NEW YORK, May 2, 2019 /PRNewswire/ -- What happens when you fill a United Nations chamber full of rabbis and sheikhs, business tycoons and environmentalists, economists and women's rights advocates?
Well, actionable solutions to the world's problems, if the inaugural Responsible Leaders Summit meets its own lofty ambitions.
In a unique and timely conference at U.N. headquarters, a highly diverse cast of 150 pioneers gathered to tackle everything from economic inequality and sustainable development to gender parity and interfaith understanding.
Formatted mini-Davos style, with discussion among moderators and panelists, followed by broader participant interaction, the conversation include a range of novel ideas and plenty of personal experiences about how to improve society.
If the resulting agenda lacked a fully comprehensive form, the common idea of "responsible leadership" filled the gap as the unifying thread.
"These challenges may be different, but they are linked in that real solutions to each of them depend on responsible leadership," said Dr.
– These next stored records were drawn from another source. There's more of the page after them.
## InPtLa (P-62m)
r2SCAN+SOC results
theoretical E_gap: 0.00 eV
experiment: band gap = 0 eV (a metal, no gap)

## Al2PAs (11-20) surface (R3m), 11.8 Å thin film
HSEsol results
valence band maximum below the vacuum level: 6.01 eV

## Ge4Si3 (Cm), neutral antisite Ge on the Si sublattice (site 6 of 6), 42-atom supercell
DFT (PBEsol) results
avg. 1NN radial relaxation around the defect (+ outward, − inward): 0.040 Å
maximum host-atom displacement Δr_max: 0.046 Å

## In3PAsSb (P3m1), (11-20) surface, 8.7 Å film
HSE03 results
E_vac − E_CBM: 3.77 eV

## Mo2SeTe3 (P3m1), neutral Te vacancy (site 2 of 3), pure-element reservoirs, 24-atom supercell
DFT (LDA) results
remark: doubtful: it includes the strain energy of another functional's geometry
defect formation energy: 3.13 eV

## SiGeC2 (P-4m2)
DFT (PBEsol) results
density: 4.668 g/cm³
average nearest-neighbour interatomic distance: 1.915 Å
average bond length from Si to its 4 closest atoms: 1.898 Å
average bond length from Ge to its 4 closest atoms: 1.966 Å

## NbTaO5 (Pm), Zr replacing Ta, on 1 of 4 sublattice sites
DFT (PBEsol) results
unit-cell edge length a: 3.862 Å
unit-cell edge length b: 3.868 Å
c lattice constant: 6.867 Å
average distance from the dopant site to its 6 nearest neighbors: 2.078 Å
lattice volume change on a per-atom basis: 1.416 %

## MgZnSiGeO6 (R3)
DFT (PBEsol) results
remark: doubtful
hole effective mass m_h* harmonically averaged over directions: 2.696 m0

## SnO2 (100) surface (I-4), 10.0 Å thin film
DFT (r2SCAN) results
E_vac − E_CBM: 6.06 eV
experiment: SnO2 (P42/mnm): electron affinity = 4.8 eV

## CaSiGe (11-20) surface (R3m), 7.8 Å thin film
DFT (r2SCAN) results
surface energy: 1.04 J/m²

## W2S3Se (P-3m1), Nb replacing W (next to 3 S and 3 Se), x_Nb = 8.33%
DFT (LDA) results
theoretical maximum gap around the Fermi energy: 0.451 eV
theoretical energy gap between occupied and unoccupied states: 0.000 eV

## CoMnGe (11-20) surface (P63/mmc), 4.0 Å thin film
DFT (LDA) results
magnetic moment: 1.41 μB per atom

## SiCO4 (C2221), N replacing O (site 1 of 2), x_N = 12.5%
DFT (PBEsol) results
net μ_spin per cell: 1 μ_B
maximum site-projected spin moment: 0.795 μ_B

## B20 CoGe (001) surface (P213), 9.3 Å thin film
DFT (PBE) results
workfunction: 4.47 eV

## WFeCo2P2 (Pmn21)
MACE-MPA-0 (machine-learned potential) results
bulk modulus B_0: 209 GPa

## FeNi (Cmmm)
PET-OMat-S (machine-learned potential) results
volume per atom: 11.2 Å³ per atom
experiment: FeNi (P4/mmm): volume = 11.49 Å³/atom (diffraction)

## cubic perovskite TiSrO3, Bi replacing Sr, on 1 of 8 sublattice sites
RPBE results
remark: doubtful: it includes the strain energy of another functional's geometry
energy of substitution: 5.58 eV

## NiCo3Si8 (C2/m), neutral Co vacancy (site 2 of 2), pure-element reservoirs, 36-atom supercell
PET-OMat-S (machine-learned potential) results
defect formation energy: 2.29 eV

## Hf2Ge, (101) slab, thickness ~8 Å, Li replacing the outermost Hf atoms
DFT (PBEsol) results
workfunction: 3.81 eV

## Ge3Si7 (R3m), neutral Si vacancy (site 4 of 7), 40-atom cell
DFT (PBEsol) results
avg. 1NN radial relaxation around the defect (+ outward, − inward): -0.520 Å
maximum host-atom displacement Δr_max: 1.527 Å

## A-La2O3 (11-20) surface, 3.9 Å thin film
DFT (PBE) results
E_vac − E_CBM: 1.34 eV
experiment: La2O3 (P-3m1): electron affinity = 1.9 eV

## GeSiO4 (C2221), (110) surface, 10.0 Å film
DFT (r2SCAN) results
valence band maximum below the vacuum level: 8.38 eV

## BN, Ge replacing N in a sheet, on 1 of 16 sublattice sites
PBEsol+D3(BJ) results
valence band maximum below the vacuum level: 5.25 eV

## CuAu-type PtNi (110) surface, 13.3 Å thin film
vdW-DF-cx results
magnetic moment: 0.53 μB per atom

## CuSr2O4 (001) surface (I4/mmm), 12.4 Å thin film
PBE+D3(BJ) results
remark: doubtful
average DOS within approximately ±0.2 eV of the Fermi level: 0.414 states/eV per atom

## Cd3ZnHfSrSb4 (Pm)
MACE-MPA-0 (machine-learned potential) results
volume per atom: 26.8 Å³ per atom

## wurtzite ZnS (P63mc)
PET-OMAD-S (machine-learned potential) results
formation energy: -0.83 eV atom⁻¹
experiment: ZnS (F-43m): formation enthalpy = -206 kJ/mol (298 K, thermochemical tables)

## SnCdSb2 (P3m1)
PET-OMat-S (machine-learned potential) results
G_H: 12.28 GPa
Hill-averaged Young's modulus: 33.02 GPa
second-order elastic constant C11: 56.67 GPa
second-order elastic constant C12: 37.27 GPa
second-order elastic constant C13: 17.88 GPa
second-order elastic constant C33: 60.17 GPa

## Janus SnSSe (P3m1)
r2SCAN+D3(BJ) results
unit-cell edge length a: 3.742 Å
c lattice constant: 6.090 Å

## GaSc2N3 (Immm)
revTPSS results
theoretical E_gap: 0.85 eV

## Mo4SeS5Te2, 2D sheet
DFT (LDA) results
mixing enthalpy ΔH_mix with respect to Mo2S3Te and Mo2Se3Te in the same 2D structure: 2.864 meV/atom

## alumotantite (TaAlO4), (010) surface, 5.6 Å thin film
DFT (PBE) results
remark: doubtful: it includes the strain energy of another functional's geometry
surface energy: 0.79 J/m²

Al1 O5 Sc1 Sr2 (Ima2); r2SCAN; Sc quadrupolar coupling constant CQ (absolute value) 34.1 MHz; highest ν_NQR(Sc) 7.23 MHz; electric field gradient Vzz at Al -2.69 ×10²¹ V/m²; EFG asymmetry (Al) 0.15; Al quadrupolar coupling constant CQ (absolute value) 9.53 MHz; highest ν_NQR(Al) 2.85 MHz
NbMn4Fe (F-43m); r2SCAN; Mn quadrupolar coupling constant CQ (absolute value) 18.4 MHz; highest ν_NQR(Mn) 5.26 MHz; electric field gradient Vzz at Fe 2.07 ×10²¹ V/m²; EFG asymmetry (Fe) 0.00
Al6 Ba2 Ga3 (P-62m); r2SCAN; Ga quadrupolar coupling constant CQ (absolute value) 4.55 MHz; highest ν_NQR(Ga) 2.39 MHz
B6 Ca1 O18 Sn1 Sr6 (R-3); r2SCAN; B quadrupolar coupling constant CQ (absolute value) 2.60 MHz; highest ν_NQR(B) 1.33 MHz
La1 N2 Ta1 (Pnma); r2SCAN; Ta quadrupolar coupling constant CQ (absolute value) 1237 MHz; highest ν_NQR(Ta) 265 MHz
Bi2 Mo1 Ti8 (C2/m); r2SCAN; Bi quadrupolar coupling constant CQ (absolute value) 145 MHz; highest ν_NQR(Bi) 23.9 MHz
Ba3SrLa2Te6 (C2/m); r²SCAN+rVV10; La quadrupolar coupling constant CQ (absolute value) 3.94 MHz; highest ν_NQR(La) 0.843 MHz
Cl3 Cr1 F1 Rb2 (Immm); r²SCAN+U+rVV10; Cr quadrupolar coupling constant CQ (absolute value) 32.0 MHz; highest ν_NQR(Cr) 16.1 MHz; electric field gradient Vzz at F 11.6 ×10²¹ V/m²; EFG asymmetry (F) 0.04
Cr1 Mo1 P2 (P63/mmc); r2SCAN; Cr quadrupolar coupling constant CQ (absolute value) 11.1 MHz; highest ν_NQR(Cr) 5.67 MHz; electric field gradient Vzz at P -0.72 ×10²¹ V/m²; EFG asymmetry (P) 0.67
Cs2 F5 Ga1 (P4/mmm); r2SCAN; Ga quadrupolar coupling constant CQ (absolute value) 37.8 MHz; highest ν_NQR(Ga) 18.9 MHz
Al2 As2 O9 Rb2 (P-1); r2SCAN; Al quadrupolar coupling constant CQ (absolute value) 8.64 MHz; highest ν_NQR(Al) 2.59 MHz; electric field gradient Vzz at As -10.6 ×10²¹ V/m²; EFG asymmetry (As) 0.10; As quadrupolar coupling constant CQ (absolute value) 80.1 MHz; highest ν_NQR(As) 40.1 MHz
Co1 Sb1 Se1 (P213); r2SCAN; Sb quadrupolar coupling constant CQ (absolute value) 511 MHz; highest ν_NQR(Sb) 153 MHz; electric field gradient Vzz at Se 7.58 ×10²¹ V/m²; EFG asymmetry (Se) 0.00
Ti5 V1 Zn2 (I4/mmm); r2SCAN; Zn quadrupolar coupling constant CQ (absolute value) 16.0 MHz; highest ν_NQR(Zn) 4.80 MHz
Cu3 Ni2 Ti2 (C2/m); r2SCAN; Ni quadrupolar coupling constant CQ (absolute value) 10.5 MHz; highest ν_NQR(Ni) 6.03 MHz
La2Pd4AlSi3 (P-4m2); r2SCAN; Al quadrupolar coupling constant CQ (absolute value) 5.79 MHz; highest ν_NQR(Al) 1.74 MHz
As2 Bi2 Ca3 Pd4 (P-3m1); r2SCAN; As quadrupolar coupling constant CQ (absolute value) 16.2 MHz; highest ν_NQR(As) 8.08 MHz
Ca1 N1 Sr1 (P21/m); r²SCAN+rVV10; Ca quadrupolar coupling constant CQ (absolute value) 1.52 MHz; highest ν_NQR(Ca) 0.307 MHz; electric field gradient Vzz at N 1.13 ×10²¹ V/m²; EFG asymmetry (N) 0.06; N quadrupolar coupling constant CQ (absolute value) 0.559 MHz; highest ν_NQR(N) 0.427 MHz
BaIr2GaAs (I4mm); r2SCAN; Ga quadrupolar coupling constant CQ (absolute value) 23.8 MHz; highest ν_NQR(Ga) 11.9 MHz; electric field gradient Vzz at As -0.65 ×10²¹ V/m²; EFG asymmetry (As) 0.00; As quadrupolar coupling constant CQ (absolute value) 4.91 MHz; highest ν_NQR(As) 2.45 MHz
ScMn6AlGe5 (P-6m2); r2SCAN; Mn quadrupolar coupling constant CQ (absolute value) 43.9 MHz; highest ν_NQR(Mn) 12.6 MHz; electric field gradient Vzz at Al -5.25 ×10²¹ V/m²; EFG asymmetry (Al) 0.00; Al quadrupolar coupling constant CQ (absolute value) 18.6 MHz; highest ν_NQR(Al) 5.58 MHz
SrGaO(BO3) (Pccn); r2SCAN; Ga quadrupolar coupling constant CQ (absolute value) 9.94 MHz; highest ν_NQR(Ga) 5.59 MHz; electric field gradient Vzz at B 2.55 ×10²¹ V/m²; EFG asymmetry (B) 0.29; B quadrupolar coupling constant CQ (absolute value) 2.50 MHz; highest ν_NQR(B) 1.27 MHz
Ga2 La1 Mg5 (Immm); r2SCAN; Ga quadrupolar coupling constant CQ (absolute value) 5.57 MHz; highest ν_NQR(Ga) 2.79 MHz
Ni8Al2As (Immm); r2SCAN; As quadrupolar coupling constant CQ (absolute value) 76.4 MHz; highest ν_NQR(As) 38.2 MHz
Br6 In1 Pu2 (P-31m); r²SCAN+U; Br quadrupolar coupling constant CQ (absolute value) 65.6 MHz; highest ν_NQR(Br) 33.7 MHz
BaMg4Ga (Pmma); r2SCAN; Ga quadrupolar coupling constant CQ (absolute value) 15.3 MHz; highest ν_NQR(Ga) 7.72 MHz
K1 Na3 Se6 Zr2 (C2/m); r²SCAN+rVV10; Zr quadrupolar coupling constant CQ (absolute value) 5.34 MHz; highest ν_NQR(Zr) 1.60 MHz
CsFe4HC13O13 (Cc); r²SCAN+rVV10; H quadrupolar coupling constant CQ (absolute value) 0.049 MHz; highest ν_NQR(H) 0.045 MHz
Ca3 Hf2 P6 Zr1 (C2/m); r2SCAN; Zr quadrupolar coupling constant CQ (absolute value) 7.16 MHz; highest ν_NQR(Zr) 2.15 MHz
Ge4 Mg1 Ru1 (I4/mcm); r2SCAN; Ru quadrupolar coupling constant CQ (absolute value) 6.89 MHz; highest ν_NQR(Ru) 2.07 MHz; electric field gradient Vzz at Ge 6.39 ×10²¹ V/m²; EFG asymmetry (Ge) 0.98; Ge quadrupolar coupling constant CQ (absolute value) 30.3 MHz; highest ν_NQR(Ge) 4.63 MHz
Eu1 H4 Mg1 Ni1 (P213); r2SCAN; Mg quadrupolar coupling constant CQ (absolute value) 12.1 MHz; highest ν_NQR(Mg) 3.64 MHz; electric field gradient Vzz at Ni -3.15 ×10²¹ V/m²; EFG asymmetry (Ni) 0.00; Ni quadrupolar coupling constant CQ (absolute value) 12.3 MHz; highest ν_NQR(Ni) 6.16 MHz
C3H10NBr (P21/m); r²SCAN+rVV10; Br quadrupolar coupling constant CQ (absolute value) 43.4 MHz; highest ν_NQR(Br) 21.8 MHz
Pt4 Sc1 Sn3 Sr2 (P-4m2); r2SCAN; Sc quadrupolar coupling constant CQ (absolute value) 15.7 MHz; highest ν_NQR(Sc) 3.36 MHz
F1 La1 S1 (P-6m2); r2SCAN; S quadrupolar coupling constant CQ (absolute value) 1.68 MHz; highest ν_NQR(S) 0.842 MHz; electric field gradient Vzz at F -4.71 ×10²¹ V/m²; EFG asymmetry (F) 0.00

Mohammad Abdulkarim Al-Issa, the Secretary General of the Mecca-based Muslim World League, who served as the unlikely chairman of the summit.
Al-Issa, who sought to demonstrate his leadership a day before by announcing he would join the American Jewish Committee on a 2020 trip to Auschwitz, said: "We need strategies conceived for the future and not only the present, forged out of conviction and not convenience, and designed to be constructive and not destructive."
In Al-Issa's statement, the kernel of the newly launched Centre for Responsible Leadership was explained. Founded by Bawa Jain, a long-time collaborator of the U.N. and various faith-based communities around the world, the organization seeks to fuse leadership concepts from politics, business and religion.
The ultimate objective is not to push any specific policy, but a shared methodology toward outcomes, wrapped around the concept of "responsible leadership." This approach should be future-oriented, inclusive and sustainable, the argument holds.
That translated to former Senator Joe Lieberman arguing for a return to civil discourse in entertainment and politics; Nike Chief Sustainability Officer Noel Kinder speaking about uniting profit and purpose; former Hillary Clinton confidante Neera Tanden talking about elevating not only girls and women, but all people through gender inclusivity.
But can these ideas form an "actionable strategy for addressing challenges facing all of humanity," as the Centre states as its objective?
Unclear, but the Centre for Responsible Leadership has taken its first step. It plans to bring global leaders together again next year at the United Nations, and will have even bigger responsibilities on its own shoulders.